Hardly threatened by a hockey lockout
I’ve decided to model my effort level after the dog. Sleep until called, bark at strangers and watch for (forgotten) food. The day takes just as long to go by, but my cardio rate is down and I’m happy. Seriously though. Vacation is just about over, and I’d hate to look tired when the cubicle inspectors stop by, next week. I work in a public building, so I’m going to have to use a variation on normal dog habits. Barking at strangers is not good.
While moving stuff in the basement, I found my box of batteries. The first of six is now charging, although I have no idea if it is still “good”. Oh well, what doesn’t work will go to recycle. Next up: solar array 101. Move from “I intend to” all the way to “I now do”.
Interesting discussion with son #2 while watching an “invest in inventions” program that will remain nameless. He has a belief set that closely matches my own, without the conviction that change is impossible in our world. His turn, now. Go on, show me!

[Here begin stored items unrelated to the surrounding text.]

DFT results

Crystal; Symmetry; System; Theory; Remark; Result
NaCaLaF6; P3; -; RPA@r2SCAN; -; E_form -3.99 eV/atom
Rb2PdF3Br; Amm2; -; AM05; -; E_form -2.02 eV/atom
CaAgGe; P63/mmc; -; MACE-MPA-0 (machine-learned potential); -; bulk modulus B0 49 GPa
AsVO4; I41/amd; -; rSCAN; -; computed minimum direct energy gap 1.665 eV
K5H4F; Immm; -; GGA-PBEsol; -; E_form -0.72 eV/atom
ZnSnF6 (zinc hexafluorostannate); R-3; -3% (0001) biaxial strain; r²SCAN; -; static relative permittivity 6.2
In4AlPSb4; R3m; -; LAK; doubtful: it includes the strain energy of another functional's geometry; E_form -0.28 eV/atom
VNi5; P-62m; -; BEEF-vdW; -; E_form -0.13 eV/atom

1. amorphous InGaZnO4 of low density (4.75 g/cm³), In atom (neighbours O at 2.03, 2.07, 2.12, 2.19 and 2.27 Å; nearest metal Zn at 2.98 Å; 4.43 Å from the defect) at interstitial H (charge 0; as H on metal; nearest metals Zn at 1.6 Å, Ga at 3.5 Å, Ga at 4.1 Å, Ga at 4.2 Å and In at 4.4 Å): r²SCAN (remark: a learned potential made the glass; this method's Ga and In couplings were 30 to 70% too small in two measured radicals; the isotropic part lacks core polarization; this form is never the stable one in HSE06) ¹¹⁵In hyperfine tensor average (Axx + Ayy + Azz)/3 -76.0 MHz, smallest-magnitude eigenvalue of the In-115 hyperfine matrix -72.0 MHz, middle eigenvalue of the In-115 hyperfine matrix (ordered by magnitude) -77.6 MHz, largest-magnitude eigenvalue of the In-115 hyperfine matrix -78.3 MHz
First-principles data

compound	space group	system	method	calculated E$_{g}$ [eV]	experiment
Ba$_{2}$SrPbSe$_{4}$	P2/m, monoclinic	ε$_{biax}$ = +2.25% in the (001) plane	B3PW91	3.24	-
Mo$_{5}$Ru	P4/mmm, tetragonal	-	OFR2	0.00	-
ordered In$_{0.375}$Ga$_{0.625}$P$_{0.25}$As$_{0.75}$	R3m, rhombohedral	-	vdW-DF3-opt2	0.00	-
AlSb	F-43m	-3% uniaxial strain along [111], other dimensions held	revPBE0	2.19	unstrained AlSb (F-43m): band gap 1.68 eV (27 K)
ZrIr$_{2}$Pd	P4/mmm, tetragonal	-	HSE	0.00	-
barium titanate	C222$_{1}$, orthorhombic	-	RS-DDH	3.83	BaTiO3 (P4mm): band gap 3.3 eV (n-type)
ordered Sr$_{2}$BO$_{3}$Br$_{0.5}$Cl$_{0.5}$	P3m1, trigonal	-	HSE	4.69	-
BaCaBeSb$_{2}$	Cmc2$_{1}$, orthorhombic	-	HSE	0.66	-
Simulation summary

When Sr4Sm4Ga3AlO16 (space group Cm, #8) is calculated with rev-vdW-DF2 (remark: 4f moments left out), the magnetic moment is 0.00 μB/atom. We ran r²SCAN+rVV10 on CsAuSiS3 (space group C2/m, #12) and found that its magnetic moment is 0.00 μB/atom. We ran r²SCAN+rVV10 on Ge3F8 (space group P21/c) and found that its magnetic moment is 0.00 μB/atom. When CaUSb2 (space group R-3m, #166) is calculated with r²SCAN, the magnetic moment is 0.00 μB/atom. We ran r²SCAN on RbTiO3 (space group P-1, #2) and found that its magnetic moment is 0.00 μB/atom. We ran r²SCAN on ThV26 (space group Im-3m, #229) (remark: the magnetic order is undecided) and found that its magnetic moment is 0.00 μB/atom. We ran r²SCAN on triclinic copper(II) tungstate (space group P-1, #2) and found that its magnetic moment is 0.00 μB/atom. When Na9Li3BiNb3O16 (space group R3m) is calculated with r²SCAN, the magnetic moment is 0.00 μB/atom. When LiAlTa2WO10 (space group P-421m, #113) is calculated with r²SCAN, the magnetic moment is 0.00 μB/atom. When Ni7Ga16TeS32 (space group C2/m, #12) is calculated with r²SCAN+rVV10, the magnetic moment is 0.04 μB/atom. We ran r²SCAN+rVV10 on NaCaSb (space group Pnma, #62) and found that its magnetic moment is 0.00 μB/atom. When GeB2O4 (space group Pna21) is calculated with r²SCAN, the magnetic moment is 0.00 μB/atom.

compound, space group, system, theory, remark, result, observed
MoW2Ge2Si4, C2/m, -, PET-OMat-S (machine-learned potential), -, isotropic shear modulus μ (Hill approximation) 143.2 GPa; E_VRH 344.8 GPa; VRH Poisson's ratio 0.204; longitudinal sound velocity vl (polycrystalline) 6.409 km s⁻¹; vt (polycrystal) 3.910 km s⁻¹; Debye temperature from elastic constants 530.8 K, -
zirconium titanate, Pmn2_1, -, GGA-PBEsol, -, a-axis lattice constant 3.896 angstrom; b-axis length 6.241 angstrom; cell parameter along the c axis 9.274 angstrom; ρ 2.991 g/cm^3; mean nearest-neighbor separation 1.885 angstrom; minimum interatomic distance 1.792 angstrom, "ZrTiO4 (orthorhombic, Pbcn): density = 5.15 g/cm³ (theoretical density from unit cell)"
Ta2AsP, Imm2, -, GGA-PBE, -, lowest zone-centre optic mode frequency (negative when imaginary) 126.5 1/cm, -
Al5InTe3Se3, -, sheet, LDA, doubtful, E_vac − E_VBM 5.86 eV, -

If I can believe the newspapers, the thought of a possible disruption in the next professional hockey season is (at least) as important as any political developments. Come on! I believe that we can show years of hockey reruns without anyone missing a beat. Works for I Love Lucy… Other than the true crazies, how many people can even tell which teams are onscreen without those cute initials in the upper corner? Go ahead, lock each other out, until the ice melts away.